→ What you are asked to do: Leaving nothing out, set down all the data exactly.

→ Collected material:
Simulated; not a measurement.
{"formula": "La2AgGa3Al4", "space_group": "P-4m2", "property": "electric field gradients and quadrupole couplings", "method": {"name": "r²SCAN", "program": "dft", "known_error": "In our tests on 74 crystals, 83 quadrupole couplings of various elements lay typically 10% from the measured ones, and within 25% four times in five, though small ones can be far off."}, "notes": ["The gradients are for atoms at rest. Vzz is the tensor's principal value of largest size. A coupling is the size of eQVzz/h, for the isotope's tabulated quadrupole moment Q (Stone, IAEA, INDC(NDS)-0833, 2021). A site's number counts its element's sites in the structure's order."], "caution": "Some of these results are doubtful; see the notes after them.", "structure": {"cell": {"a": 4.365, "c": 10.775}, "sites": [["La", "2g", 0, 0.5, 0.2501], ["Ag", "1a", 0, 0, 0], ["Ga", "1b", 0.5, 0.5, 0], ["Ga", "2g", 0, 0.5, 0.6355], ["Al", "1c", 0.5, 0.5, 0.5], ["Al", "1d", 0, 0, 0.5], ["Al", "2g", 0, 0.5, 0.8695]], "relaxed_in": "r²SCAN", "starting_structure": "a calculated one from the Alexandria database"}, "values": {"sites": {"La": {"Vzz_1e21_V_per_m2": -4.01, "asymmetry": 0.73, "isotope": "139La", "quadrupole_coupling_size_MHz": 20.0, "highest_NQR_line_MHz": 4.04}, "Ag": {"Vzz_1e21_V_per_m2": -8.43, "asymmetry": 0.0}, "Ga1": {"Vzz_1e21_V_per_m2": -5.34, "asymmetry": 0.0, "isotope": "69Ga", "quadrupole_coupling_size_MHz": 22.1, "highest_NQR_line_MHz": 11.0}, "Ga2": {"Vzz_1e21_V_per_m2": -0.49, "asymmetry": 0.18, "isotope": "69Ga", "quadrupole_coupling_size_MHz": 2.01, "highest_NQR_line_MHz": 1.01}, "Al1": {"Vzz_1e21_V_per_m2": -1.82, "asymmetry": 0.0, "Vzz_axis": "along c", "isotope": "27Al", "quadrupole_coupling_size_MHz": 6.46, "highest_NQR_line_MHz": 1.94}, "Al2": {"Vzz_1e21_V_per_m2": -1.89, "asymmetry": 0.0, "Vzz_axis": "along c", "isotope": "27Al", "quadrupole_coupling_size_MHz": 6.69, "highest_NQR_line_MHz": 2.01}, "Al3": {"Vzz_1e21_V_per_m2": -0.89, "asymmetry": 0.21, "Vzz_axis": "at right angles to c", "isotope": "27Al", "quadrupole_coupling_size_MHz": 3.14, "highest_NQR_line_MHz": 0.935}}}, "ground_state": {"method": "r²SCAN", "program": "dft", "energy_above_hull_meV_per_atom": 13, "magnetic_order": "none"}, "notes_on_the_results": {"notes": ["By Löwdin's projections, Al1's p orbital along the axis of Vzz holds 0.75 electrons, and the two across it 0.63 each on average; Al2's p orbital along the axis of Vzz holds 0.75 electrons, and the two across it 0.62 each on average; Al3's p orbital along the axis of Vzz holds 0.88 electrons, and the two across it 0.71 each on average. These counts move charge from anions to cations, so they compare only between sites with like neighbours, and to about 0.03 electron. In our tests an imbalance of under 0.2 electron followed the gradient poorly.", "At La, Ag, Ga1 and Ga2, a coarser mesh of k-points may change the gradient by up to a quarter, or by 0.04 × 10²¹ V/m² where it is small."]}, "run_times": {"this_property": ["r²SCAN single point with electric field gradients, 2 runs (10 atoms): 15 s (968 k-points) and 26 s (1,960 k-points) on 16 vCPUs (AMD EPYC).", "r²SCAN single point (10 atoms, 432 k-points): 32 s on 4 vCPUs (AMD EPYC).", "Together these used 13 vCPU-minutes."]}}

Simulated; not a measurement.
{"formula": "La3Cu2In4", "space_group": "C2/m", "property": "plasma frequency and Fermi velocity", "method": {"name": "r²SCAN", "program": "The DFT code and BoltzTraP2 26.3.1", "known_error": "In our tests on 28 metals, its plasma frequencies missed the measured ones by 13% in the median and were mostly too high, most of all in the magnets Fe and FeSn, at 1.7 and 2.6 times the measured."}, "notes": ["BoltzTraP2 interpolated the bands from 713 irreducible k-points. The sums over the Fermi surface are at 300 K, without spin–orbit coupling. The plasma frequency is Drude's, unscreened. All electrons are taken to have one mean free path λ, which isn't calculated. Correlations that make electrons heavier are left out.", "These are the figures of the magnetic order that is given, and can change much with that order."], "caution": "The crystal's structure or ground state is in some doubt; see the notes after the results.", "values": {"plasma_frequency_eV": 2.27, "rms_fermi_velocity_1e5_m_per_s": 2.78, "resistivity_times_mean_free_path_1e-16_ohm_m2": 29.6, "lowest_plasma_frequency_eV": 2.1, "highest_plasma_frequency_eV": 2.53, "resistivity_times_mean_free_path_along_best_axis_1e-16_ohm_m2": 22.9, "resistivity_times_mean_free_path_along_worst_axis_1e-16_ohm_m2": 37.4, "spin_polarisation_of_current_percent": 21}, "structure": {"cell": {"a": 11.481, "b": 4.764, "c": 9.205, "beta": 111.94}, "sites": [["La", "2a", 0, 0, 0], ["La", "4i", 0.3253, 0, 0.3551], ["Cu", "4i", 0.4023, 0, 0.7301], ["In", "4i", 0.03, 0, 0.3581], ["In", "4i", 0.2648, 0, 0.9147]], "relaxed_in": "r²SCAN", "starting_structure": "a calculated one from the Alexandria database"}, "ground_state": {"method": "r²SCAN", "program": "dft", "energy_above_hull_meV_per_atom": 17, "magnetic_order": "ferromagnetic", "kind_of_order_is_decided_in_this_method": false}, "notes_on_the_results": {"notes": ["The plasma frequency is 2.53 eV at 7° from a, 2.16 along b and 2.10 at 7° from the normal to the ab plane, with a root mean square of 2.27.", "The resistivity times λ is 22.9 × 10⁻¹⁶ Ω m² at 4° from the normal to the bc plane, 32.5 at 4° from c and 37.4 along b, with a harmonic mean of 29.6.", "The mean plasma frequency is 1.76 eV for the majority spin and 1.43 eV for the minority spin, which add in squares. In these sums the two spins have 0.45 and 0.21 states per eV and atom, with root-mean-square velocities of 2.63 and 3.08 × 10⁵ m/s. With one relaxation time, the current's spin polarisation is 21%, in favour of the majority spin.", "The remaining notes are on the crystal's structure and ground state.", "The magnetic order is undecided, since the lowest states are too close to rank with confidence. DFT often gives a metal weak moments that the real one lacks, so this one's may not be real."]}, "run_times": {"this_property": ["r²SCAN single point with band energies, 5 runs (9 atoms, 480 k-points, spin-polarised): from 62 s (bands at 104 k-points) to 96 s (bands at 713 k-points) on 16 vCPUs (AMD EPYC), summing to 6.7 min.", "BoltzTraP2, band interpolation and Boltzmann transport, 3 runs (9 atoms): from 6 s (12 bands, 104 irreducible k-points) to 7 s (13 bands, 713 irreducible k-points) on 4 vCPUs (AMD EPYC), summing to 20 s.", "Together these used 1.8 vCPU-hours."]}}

→ Solved problem:
Simulated; not a measurement.
{"formula": "La2AgGa3Al4", "space_group": "P-4m2", "property": "electric field gradients and quadrupole couplings", "method": {"name": "r²SCAN", "program": "dft", "known_error": "In our tests on 74 crystals, 83 quadrupole couplings of various elements lay typically 10% from the measured ones, and within 25% four times in five, though small ones can be far off."}, "notes": ["The gradients are for atoms at rest. Vzz is the tensor's principal value of largest size. A coupling is the size of eQVzz/h, for the isotope's tabulated quadrupole moment Q (Stone, IAEA, INDC(NDS)-0833, 2021). A site's number counts its element's sites in the structure's order."], "caution": "Some of these results are doubtful; see the notes after them.", "structure": {"cell": {"a": 4.365, "c": 10.775}, "sites": [["La", "2g", 0, 0.5, 0.2501], ["Ag", "1a", 0, 0, 0], ["Ga", "1b", 0.5, 0.5, 0], ["Ga", "2g", 0, 0.5, 0.6355], ["Al", "1c", 0.5, 0.5, 0.5], ["Al", "1d", 0, 0, 0.5], ["Al", "2g", 0, 0.5, 0.8695]], "relaxed_in": "r²SCAN", "starting_structure": "a calculated one from the Alexandria database"}, "values": {"sites": {"La": {"Vzz_1e21_V_per_m2": -4.01, "asymmetry": 0.73, "isotope": "139La", "quadrupole_coupling_size_MHz": 20.0, "highest_NQR_line_MHz": 4.04}, "Ag": {"Vzz_1e21_V_per_m2": -8.43, "asymmetry": 0.0}, "Ga1": {"Vzz_1e21_V_per_m2": -5.34, "asymmetry": 0.0, "isotope": "69Ga", "quadrupole_coupling_size_MHz": 22.1, "highest_NQR_line_MHz": 11.0}, "Ga2": {"Vzz_1e21_V_per_m2": -0.49, "asymmetry": 0.18, "isotope": "69Ga", "quadrupole_coupling_size_MHz": 2.01, "highest_NQR_line_MHz": 1.01}, "Al1": {"Vzz_1e21_V_per_m2": -1.82, "asymmetry": 0.0, "Vzz_axis": "along c", "isotope": "27Al", "quadrupole_coupling_size_MHz": 6.46, "highest_NQR_line_MHz": 1.94}, "Al2": {"Vzz_1e21_V_per_m2": -1.89, "asymmetry": 0.0, "Vzz_axis": "along c", "isotope": "27Al", "quadrupole_coupling_size_MHz": 6.69, "highest_NQR_line_MHz": 2.01}, "Al3": {"Vzz_1e21_V_per_m2": -0.89, "asymmetry": 0.21, "Vzz_axis": "at right angles to c", "isotope": "27Al", "quadrupole_coupling_size_MHz": 3.14, "highest_NQR_line_MHz": 0.935}}}, "ground_state": {"method": "r²SCAN", "program": "dft", "energy_above_hull_meV_per_atom": 13, "magnetic_order": "none"}, "notes_on_the_results": {"notes": ["By Löwdin's projections, Al1's p orbital along the axis of Vzz holds 0.75 electrons, and the two across it 0.63 each on average; Al2's p orbital along the axis of Vzz holds 0.75 electrons, and the two across it 0.62 each on average; Al3's p orbital along the axis of Vzz holds 0.88 electrons, and the two across it 0.71 each on average. These counts move charge from anions to cations, so they compare only between sites with like neighbours, and to about 0.03 electron. In our tests an imbalance of under 0.2 electron followed the gradient poorly.", "At La, Ag, Ga1 and Ga2, a coarser mesh of k-points may change the gradient by up to a quarter, or by 0.04 × 10²¹ V/m² where it is small."]}, "run_times": {"this_property": ["r²SCAN single point with electric field gradients, 2 runs (10 atoms): 15 s (968 k-points) and 26 s (1,960 k-points) on 16 vCPUs (AMD EPYC).", "r²SCAN single point (10 atoms, 432 k-points): 32 s on 4 vCPUs (AMD EPYC).", "Together these used 13 vCPU-minutes."]}}

Simulated; not a measurement.
{"formula": "La3Cu2In4", "space_group": "C2/m", "property": "plasma frequency and Fermi velocity", "method": {"name": "r²SCAN", "program": "The DFT code and BoltzTraP2 26.3.1", "known_error": "In our tests on 28 metals, its plasma frequencies missed the measured ones by 13% in the median and were mostly too high, most of all in the magnets Fe and FeSn, at 1.7 and 2.6 times the measured."}, "notes": ["BoltzTraP2 interpolated the bands from 713 irreducible k-points. The sums over the Fermi surface are at 300 K, without spin–orbit coupling. The plasma frequency is Drude's, unscreened. All electrons are taken to have one mean free path λ, which isn't calculated. Correlations that make electrons heavier are left out.", "These are the figures of the magnetic order that is given, and can change much with that order."], "caution": "The crystal's structure or ground state is in some doubt; see the notes after the results.", "values": {"plasma_frequency_eV": 2.27, "rms_fermi_velocity_1e5_m_per_s": 2.78, "resistivity_times_mean_free_path_1e-16_ohm_m2": 29.6, "lowest_plasma_frequency_eV": 2.1, "highest_plasma_frequency_eV": 2.53, "resistivity_times_mean_free_path_along_best_axis_1e-16_ohm_m2": 22.9, "resistivity_times_mean_free_path_along_worst_axis_1e-16_ohm_m2": 37.4, "spin_polarisation_of_current_percent": 21}, "structure": {"cell": {"a": 11.481, "b": 4.764, "c": 9.205, "beta": 111.94}, "sites": [["La", "2a", 0, 0, 0], ["La", "4i", 0.3253, 0, 0.3551], ["Cu", "4i", 0.4023, 0, 0.7301], ["In", "4i", 0.03, 0, 0.3581], ["In", "4i", 0.2648, 0, 0.9147]], "relaxed_in": "r²SCAN", "starting_structure": "a calculated one from the Alexandria database"}, "ground_state": {"method": "r²SCAN", "program": "dft", "energy_above_hull_meV_per_atom": 17, "magnetic_order": "ferromagnetic", "kind_of_order_is_decided_in_this_method": false}, "notes_on_the_results": {"notes": ["The plasma frequency is 2.53 eV at 7° from a, 2.16 along b and 2.10 at 7° from the normal to the ab plane, with a root mean square of 2.27.", "The resistivity times λ is 22.9 × 10⁻¹⁶ Ω m² at 4° from the normal to the bc plane, 32.5 at 4° from c and 37.4 along b, with a harmonic mean of 29.6.", "The mean plasma frequency is 1.76 eV for the majority spin and 1.43 eV for the minority spin, which add in squares. In these sums the two spins have 0.45 and 0.21 states per eV and atom, with root-mean-square velocities of 2.63 and 3.08 × 10⁵ m/s. With one relaxation time, the current's spin polarisation is 21%, in favour of the majority spin.", "The remaining notes are on the crystal's structure and ground state.", "The magnetic order is undecided, since the lowest states are too close to rank with confidence. DFT often gives a metal weak moments that the real one lacks, so this one's may not be real."]}, "run_times": {"this_property": ["r²SCAN single point with band energies, 5 runs (9 atoms, 480 k-points, spin-polarised): from 62 s (bands at 104 k-points) to 96 s (bands at 713 k-points) on 16 vCPUs (AMD EPYC), summing to 6.7 min.", "BoltzTraP2, band interpolation and Boltzmann transport, 3 runs (9 atoms): from 6 s (12 bands, 104 irreducible k-points) to 7 s (13 bands, 713 irreducible k-points) on 4 vCPUs (AMD EPYC), summing to 20 s.", "Together these used 1.8 vCPU-hours."]}}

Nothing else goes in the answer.